Wednesday, October 7, 2015

What Do You Want? Does College Give It To You?

When you are making career and education choices, you are usually young.  That means you have spent years being fed what other people think is best for you. 

There is an aspect of career choice that I never hear about: how you spend your day.

Any job choice comes with certain tasks.  A nurse walks around all day.  A salesman interacts with people and tries to talk them into buying goods or services.  A plumber interacts with a distressed public in panic mode.  A lawyer spends many hours sitting still, reading and writing.

What do you want your day to look like?

Do you want to walk around most of the day?

Do you like every day to be a different challenge?

Do you want to sit still and concentrate without interruption?

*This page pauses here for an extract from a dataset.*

Relaxed structures: I4/mmm TiGa3(112) on C2/m Pt3Si(11-1)

2 cells of TiGa3(112) on 2 of Pt3Si(11-1), with [1-10] along [1-10]; the film is strained by +3.5% and −4.6% in the plane and +0.8% along its normal. The learned potential PET-MAD placed the film on the substrate, for up to three pairs of terminations. DFT then relaxed up to 6 Å on each side of the interface, with the rest of the substrate held and the rest of the film rigid, and the same atoms of each slab alone.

Do you want to combine working alone with meeting with people several times a week?

Do you get upset if people yell at you and hang up their phone?  Or can you shrug your shoulders and just make another phone call?

These are the most important questions to ask yourself about how to earn a living.  The content of the work day is a rhythm of movement and communications.  And you don't really have a good idea of the answers to the above questions.

You probably know - very well - the answers that the people around you want to have.  And it usually involves something that lands you in the middle class and economic security.  That's OK, if that is what you need to succeed.

But there are so many options for people who don't want to go to college.  Or who don't want the debt.

That is what this book is about:  your choices.  And the first questions to answer are about yourself.